_DOCUMENT EXTRACT:_

Ethanol is quite a useful thing to have though, as a multi-season stable store of energy. We will need to synthesise it (or other synfuels and feedstocks), to fully transition away from fossil sources, and that 10x efficiency factor will be essential, as synthesis is highly energy-lossy.

busterarm 39 minutes ago | parent [-]

> Ethanol is quite a useful thing to have though, as a multi-season stable store of energy.

Am I missing something? Ethanol is hydrophilic and hygroscopic. In concentrations used as a fuel (e.g., E85), it acts like a desiccant and spoils quickly. In a closed system this ends up with phase separation and the freed water causes engine corrosion.

I'm not sure we want people running a still or molecular sieve in their homes to deal with fixing long-term-stored ethanol.

bluGill 3 minutes ago | parent [-]

> In concentrations used as a fuel (e.g., E85), it acts like a desiccant and spoils quickly

Citation needed. (hint you won't find one because it isn't true). Be careful here - this myth has been repeated enough that a search will find plenty of claims that don't check out.

High concentration alcohol doesn't spoil. Even lower concentrations don't spoil, but they mix with poor quality gas that does spoil. Well when you get very low it will, but alcohol is poison to living things and so it won't spoil. (I'm not sure how ethanol stands up to UV - but we generally keep it in a tank so that isn't an issue)

Ethanol will absorb water, but it doesn't take it out of the air anymore than anything else.

_TASK 1:_ According to the ethanol discussion, what two pieces of equipment is busterarm not sure people should be running in their homes to fix long-term-stored ethanol?
_TASK 2:_ In one to three sentences, explain why the ethanol discussion says that the "10x efficiency factor will be essential".

_MATERIAL PROVIDED:_

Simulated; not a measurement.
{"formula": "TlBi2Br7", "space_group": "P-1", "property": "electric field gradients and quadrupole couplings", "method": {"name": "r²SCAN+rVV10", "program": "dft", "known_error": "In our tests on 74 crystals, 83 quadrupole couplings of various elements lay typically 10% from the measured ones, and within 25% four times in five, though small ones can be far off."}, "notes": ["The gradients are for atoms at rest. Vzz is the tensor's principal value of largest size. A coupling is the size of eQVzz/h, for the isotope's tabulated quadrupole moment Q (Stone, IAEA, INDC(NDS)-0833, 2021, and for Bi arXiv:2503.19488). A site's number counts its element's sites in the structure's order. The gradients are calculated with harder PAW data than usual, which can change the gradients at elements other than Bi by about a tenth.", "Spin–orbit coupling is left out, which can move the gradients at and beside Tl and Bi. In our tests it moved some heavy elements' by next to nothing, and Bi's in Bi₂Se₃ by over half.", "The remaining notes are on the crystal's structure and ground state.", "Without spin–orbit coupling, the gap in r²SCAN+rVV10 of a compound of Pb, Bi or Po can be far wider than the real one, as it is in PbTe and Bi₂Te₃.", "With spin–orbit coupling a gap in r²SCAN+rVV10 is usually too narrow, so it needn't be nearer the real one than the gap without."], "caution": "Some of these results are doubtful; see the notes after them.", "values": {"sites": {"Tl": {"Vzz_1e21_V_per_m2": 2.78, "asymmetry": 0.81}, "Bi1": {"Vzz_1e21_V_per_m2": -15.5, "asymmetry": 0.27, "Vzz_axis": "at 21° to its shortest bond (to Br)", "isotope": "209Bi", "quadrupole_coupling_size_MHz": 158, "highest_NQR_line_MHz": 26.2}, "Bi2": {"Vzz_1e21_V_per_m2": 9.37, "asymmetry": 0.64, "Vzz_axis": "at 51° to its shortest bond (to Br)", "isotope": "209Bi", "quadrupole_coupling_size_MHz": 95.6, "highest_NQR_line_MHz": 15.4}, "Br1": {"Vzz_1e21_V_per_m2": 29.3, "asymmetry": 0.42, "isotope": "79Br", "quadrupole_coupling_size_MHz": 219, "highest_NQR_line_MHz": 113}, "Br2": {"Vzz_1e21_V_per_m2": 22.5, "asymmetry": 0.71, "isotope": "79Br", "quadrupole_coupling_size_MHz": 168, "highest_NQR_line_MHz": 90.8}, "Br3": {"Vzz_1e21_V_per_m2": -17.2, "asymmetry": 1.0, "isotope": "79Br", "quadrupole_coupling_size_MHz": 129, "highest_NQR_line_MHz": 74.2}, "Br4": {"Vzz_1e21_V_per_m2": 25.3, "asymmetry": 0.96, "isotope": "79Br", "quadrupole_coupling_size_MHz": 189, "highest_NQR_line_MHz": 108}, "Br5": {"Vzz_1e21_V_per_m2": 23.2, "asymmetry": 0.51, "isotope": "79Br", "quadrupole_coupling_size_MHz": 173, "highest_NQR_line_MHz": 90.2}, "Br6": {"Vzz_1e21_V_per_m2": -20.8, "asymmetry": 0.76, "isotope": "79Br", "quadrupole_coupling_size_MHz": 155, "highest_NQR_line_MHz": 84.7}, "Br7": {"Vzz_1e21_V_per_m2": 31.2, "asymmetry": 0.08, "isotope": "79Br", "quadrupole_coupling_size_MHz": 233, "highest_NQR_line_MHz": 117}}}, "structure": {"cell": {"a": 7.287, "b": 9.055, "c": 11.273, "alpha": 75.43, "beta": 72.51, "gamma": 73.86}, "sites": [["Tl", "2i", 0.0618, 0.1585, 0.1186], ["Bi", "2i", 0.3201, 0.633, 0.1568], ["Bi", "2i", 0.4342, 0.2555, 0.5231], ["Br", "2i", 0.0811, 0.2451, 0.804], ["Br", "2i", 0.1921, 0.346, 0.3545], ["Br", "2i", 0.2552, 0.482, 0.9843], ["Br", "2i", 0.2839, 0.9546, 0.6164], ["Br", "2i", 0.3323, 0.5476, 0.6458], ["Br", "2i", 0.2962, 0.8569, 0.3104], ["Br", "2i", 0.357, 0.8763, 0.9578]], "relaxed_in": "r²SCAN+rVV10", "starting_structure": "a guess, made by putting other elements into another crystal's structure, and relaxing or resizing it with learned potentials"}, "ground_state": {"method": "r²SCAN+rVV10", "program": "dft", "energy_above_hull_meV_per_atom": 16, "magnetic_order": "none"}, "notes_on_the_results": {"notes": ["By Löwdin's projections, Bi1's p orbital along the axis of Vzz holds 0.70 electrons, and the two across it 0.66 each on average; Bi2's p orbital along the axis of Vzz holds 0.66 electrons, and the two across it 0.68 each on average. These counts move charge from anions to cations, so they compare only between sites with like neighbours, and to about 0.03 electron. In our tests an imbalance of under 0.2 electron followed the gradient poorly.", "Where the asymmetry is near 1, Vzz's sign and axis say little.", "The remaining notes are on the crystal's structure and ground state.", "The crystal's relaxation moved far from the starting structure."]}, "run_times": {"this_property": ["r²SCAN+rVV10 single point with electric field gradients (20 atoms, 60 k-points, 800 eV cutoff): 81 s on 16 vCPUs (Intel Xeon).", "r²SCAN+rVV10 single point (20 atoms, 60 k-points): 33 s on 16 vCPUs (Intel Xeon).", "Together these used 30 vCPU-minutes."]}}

...

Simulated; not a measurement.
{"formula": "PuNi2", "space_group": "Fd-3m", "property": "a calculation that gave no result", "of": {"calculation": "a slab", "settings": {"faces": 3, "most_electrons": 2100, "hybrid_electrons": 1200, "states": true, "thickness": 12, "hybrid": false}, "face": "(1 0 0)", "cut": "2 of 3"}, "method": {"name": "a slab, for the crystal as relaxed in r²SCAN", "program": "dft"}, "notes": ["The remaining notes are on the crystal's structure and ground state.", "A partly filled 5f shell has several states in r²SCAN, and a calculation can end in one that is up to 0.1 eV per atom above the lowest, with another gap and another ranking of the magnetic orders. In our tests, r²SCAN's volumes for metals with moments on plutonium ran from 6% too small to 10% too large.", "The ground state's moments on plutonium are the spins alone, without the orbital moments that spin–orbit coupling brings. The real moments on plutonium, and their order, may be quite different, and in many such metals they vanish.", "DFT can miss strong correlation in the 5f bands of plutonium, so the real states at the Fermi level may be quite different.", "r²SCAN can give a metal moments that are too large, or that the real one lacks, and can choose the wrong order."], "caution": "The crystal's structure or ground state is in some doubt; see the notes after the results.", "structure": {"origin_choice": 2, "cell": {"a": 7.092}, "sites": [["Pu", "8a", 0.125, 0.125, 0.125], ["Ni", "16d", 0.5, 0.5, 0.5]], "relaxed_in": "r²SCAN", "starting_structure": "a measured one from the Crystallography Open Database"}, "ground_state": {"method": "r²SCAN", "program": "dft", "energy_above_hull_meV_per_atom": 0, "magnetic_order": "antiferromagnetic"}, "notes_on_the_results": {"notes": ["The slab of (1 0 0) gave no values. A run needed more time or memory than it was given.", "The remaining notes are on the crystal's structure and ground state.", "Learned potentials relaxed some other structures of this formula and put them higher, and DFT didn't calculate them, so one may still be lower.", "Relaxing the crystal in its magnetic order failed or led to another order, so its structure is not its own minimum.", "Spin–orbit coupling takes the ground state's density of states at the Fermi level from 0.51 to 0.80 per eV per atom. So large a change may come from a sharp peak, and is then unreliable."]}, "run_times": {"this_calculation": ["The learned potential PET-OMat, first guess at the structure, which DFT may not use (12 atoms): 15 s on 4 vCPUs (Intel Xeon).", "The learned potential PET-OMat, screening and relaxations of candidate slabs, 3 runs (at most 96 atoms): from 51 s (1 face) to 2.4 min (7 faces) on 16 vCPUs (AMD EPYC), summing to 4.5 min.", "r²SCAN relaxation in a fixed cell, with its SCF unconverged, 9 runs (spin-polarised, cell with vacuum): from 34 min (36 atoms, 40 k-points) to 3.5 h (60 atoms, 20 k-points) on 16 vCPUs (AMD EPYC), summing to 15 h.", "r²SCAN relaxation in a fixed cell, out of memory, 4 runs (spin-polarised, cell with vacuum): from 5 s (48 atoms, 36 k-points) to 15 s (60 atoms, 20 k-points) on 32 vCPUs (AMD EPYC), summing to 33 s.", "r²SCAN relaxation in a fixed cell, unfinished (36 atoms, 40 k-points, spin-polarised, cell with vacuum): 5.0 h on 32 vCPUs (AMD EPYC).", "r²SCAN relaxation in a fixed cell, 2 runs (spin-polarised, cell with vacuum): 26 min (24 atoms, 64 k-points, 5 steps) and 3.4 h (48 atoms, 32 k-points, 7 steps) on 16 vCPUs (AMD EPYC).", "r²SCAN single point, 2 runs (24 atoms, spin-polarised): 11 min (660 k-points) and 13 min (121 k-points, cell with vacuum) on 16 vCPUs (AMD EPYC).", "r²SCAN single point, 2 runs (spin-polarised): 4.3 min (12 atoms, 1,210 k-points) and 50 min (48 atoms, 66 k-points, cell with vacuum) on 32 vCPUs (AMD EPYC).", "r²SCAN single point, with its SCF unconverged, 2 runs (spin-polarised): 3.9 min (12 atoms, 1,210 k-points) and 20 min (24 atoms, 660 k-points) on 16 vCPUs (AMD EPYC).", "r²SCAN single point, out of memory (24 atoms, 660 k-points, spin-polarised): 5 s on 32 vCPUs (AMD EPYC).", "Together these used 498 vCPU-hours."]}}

...

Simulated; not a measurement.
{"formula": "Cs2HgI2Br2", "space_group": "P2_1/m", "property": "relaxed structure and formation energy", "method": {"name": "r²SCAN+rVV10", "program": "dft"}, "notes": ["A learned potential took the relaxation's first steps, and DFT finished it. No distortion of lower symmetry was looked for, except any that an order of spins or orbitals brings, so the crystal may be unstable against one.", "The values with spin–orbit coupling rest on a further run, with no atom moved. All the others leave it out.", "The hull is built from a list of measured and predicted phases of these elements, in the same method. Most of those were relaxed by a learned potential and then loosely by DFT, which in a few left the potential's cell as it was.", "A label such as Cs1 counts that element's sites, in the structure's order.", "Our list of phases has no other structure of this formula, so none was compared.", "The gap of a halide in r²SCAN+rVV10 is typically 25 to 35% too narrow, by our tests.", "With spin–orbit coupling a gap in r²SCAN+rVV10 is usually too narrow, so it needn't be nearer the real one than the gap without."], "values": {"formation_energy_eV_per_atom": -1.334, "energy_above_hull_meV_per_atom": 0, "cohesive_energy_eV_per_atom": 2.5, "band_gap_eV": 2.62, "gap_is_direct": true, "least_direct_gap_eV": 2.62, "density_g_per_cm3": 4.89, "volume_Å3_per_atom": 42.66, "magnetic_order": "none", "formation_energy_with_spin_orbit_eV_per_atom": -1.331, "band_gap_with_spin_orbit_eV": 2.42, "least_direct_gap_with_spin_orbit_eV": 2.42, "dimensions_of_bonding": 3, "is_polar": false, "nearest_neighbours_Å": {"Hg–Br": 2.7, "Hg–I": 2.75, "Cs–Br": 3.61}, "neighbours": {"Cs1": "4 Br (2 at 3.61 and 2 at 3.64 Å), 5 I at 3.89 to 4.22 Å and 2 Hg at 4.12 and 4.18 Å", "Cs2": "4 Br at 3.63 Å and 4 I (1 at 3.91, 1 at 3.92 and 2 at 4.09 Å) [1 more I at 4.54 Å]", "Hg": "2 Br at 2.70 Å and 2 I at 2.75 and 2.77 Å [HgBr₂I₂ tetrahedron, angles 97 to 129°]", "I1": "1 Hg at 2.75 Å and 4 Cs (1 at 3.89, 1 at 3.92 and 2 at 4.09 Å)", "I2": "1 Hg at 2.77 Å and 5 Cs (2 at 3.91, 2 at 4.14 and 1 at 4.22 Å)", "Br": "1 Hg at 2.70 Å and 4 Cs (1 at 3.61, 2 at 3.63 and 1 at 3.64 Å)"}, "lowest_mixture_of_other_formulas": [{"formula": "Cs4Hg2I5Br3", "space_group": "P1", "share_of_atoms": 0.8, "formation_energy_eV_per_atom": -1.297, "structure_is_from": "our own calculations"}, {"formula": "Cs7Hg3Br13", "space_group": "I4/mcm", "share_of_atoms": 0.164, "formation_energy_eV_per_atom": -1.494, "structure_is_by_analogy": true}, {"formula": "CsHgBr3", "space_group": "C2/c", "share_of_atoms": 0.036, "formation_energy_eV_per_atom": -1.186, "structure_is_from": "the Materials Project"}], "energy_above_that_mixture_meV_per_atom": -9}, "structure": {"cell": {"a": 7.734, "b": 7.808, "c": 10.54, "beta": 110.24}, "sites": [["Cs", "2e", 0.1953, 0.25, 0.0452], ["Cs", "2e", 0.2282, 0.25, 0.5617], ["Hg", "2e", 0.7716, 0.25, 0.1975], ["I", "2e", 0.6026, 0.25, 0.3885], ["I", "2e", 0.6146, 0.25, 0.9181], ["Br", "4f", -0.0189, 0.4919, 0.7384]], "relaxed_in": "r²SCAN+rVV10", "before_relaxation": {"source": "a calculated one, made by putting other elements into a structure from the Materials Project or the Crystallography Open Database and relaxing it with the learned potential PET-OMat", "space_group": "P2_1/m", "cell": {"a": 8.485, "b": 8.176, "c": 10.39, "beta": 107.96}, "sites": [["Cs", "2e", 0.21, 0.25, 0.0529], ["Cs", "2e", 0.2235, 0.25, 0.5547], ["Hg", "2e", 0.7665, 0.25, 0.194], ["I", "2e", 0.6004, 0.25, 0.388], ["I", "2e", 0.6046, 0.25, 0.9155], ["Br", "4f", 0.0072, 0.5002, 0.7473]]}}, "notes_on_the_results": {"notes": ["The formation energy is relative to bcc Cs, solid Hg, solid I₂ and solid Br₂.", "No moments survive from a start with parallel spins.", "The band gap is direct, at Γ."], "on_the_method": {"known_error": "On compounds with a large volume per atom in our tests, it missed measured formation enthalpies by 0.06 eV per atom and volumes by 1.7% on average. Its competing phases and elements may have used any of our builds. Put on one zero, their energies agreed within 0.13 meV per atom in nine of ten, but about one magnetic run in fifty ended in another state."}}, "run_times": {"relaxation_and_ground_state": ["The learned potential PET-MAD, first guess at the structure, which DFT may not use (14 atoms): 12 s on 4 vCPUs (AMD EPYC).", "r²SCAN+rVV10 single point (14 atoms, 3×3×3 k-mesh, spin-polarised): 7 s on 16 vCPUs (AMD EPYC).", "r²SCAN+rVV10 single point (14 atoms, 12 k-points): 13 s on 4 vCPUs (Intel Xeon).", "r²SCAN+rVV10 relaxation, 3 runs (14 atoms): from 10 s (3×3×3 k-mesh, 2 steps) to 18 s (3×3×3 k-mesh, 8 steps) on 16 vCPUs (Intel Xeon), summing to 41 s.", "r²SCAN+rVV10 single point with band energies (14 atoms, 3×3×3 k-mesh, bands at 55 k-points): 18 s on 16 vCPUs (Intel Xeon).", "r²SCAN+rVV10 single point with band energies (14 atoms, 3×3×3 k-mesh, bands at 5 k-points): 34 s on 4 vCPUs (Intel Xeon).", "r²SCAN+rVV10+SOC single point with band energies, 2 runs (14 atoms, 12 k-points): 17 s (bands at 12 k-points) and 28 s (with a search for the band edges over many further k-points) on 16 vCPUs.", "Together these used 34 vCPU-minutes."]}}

_RESPONSE BOX 1:_ A still or a molecular sieve.

_RESPONSE BOX 2:_ Ethanol, or other synfuels and feedstocks, will need to be synthesized to fully transition away from fossil sources. The 10x efficiency factor will be essential because synthesis is highly energy-lossy.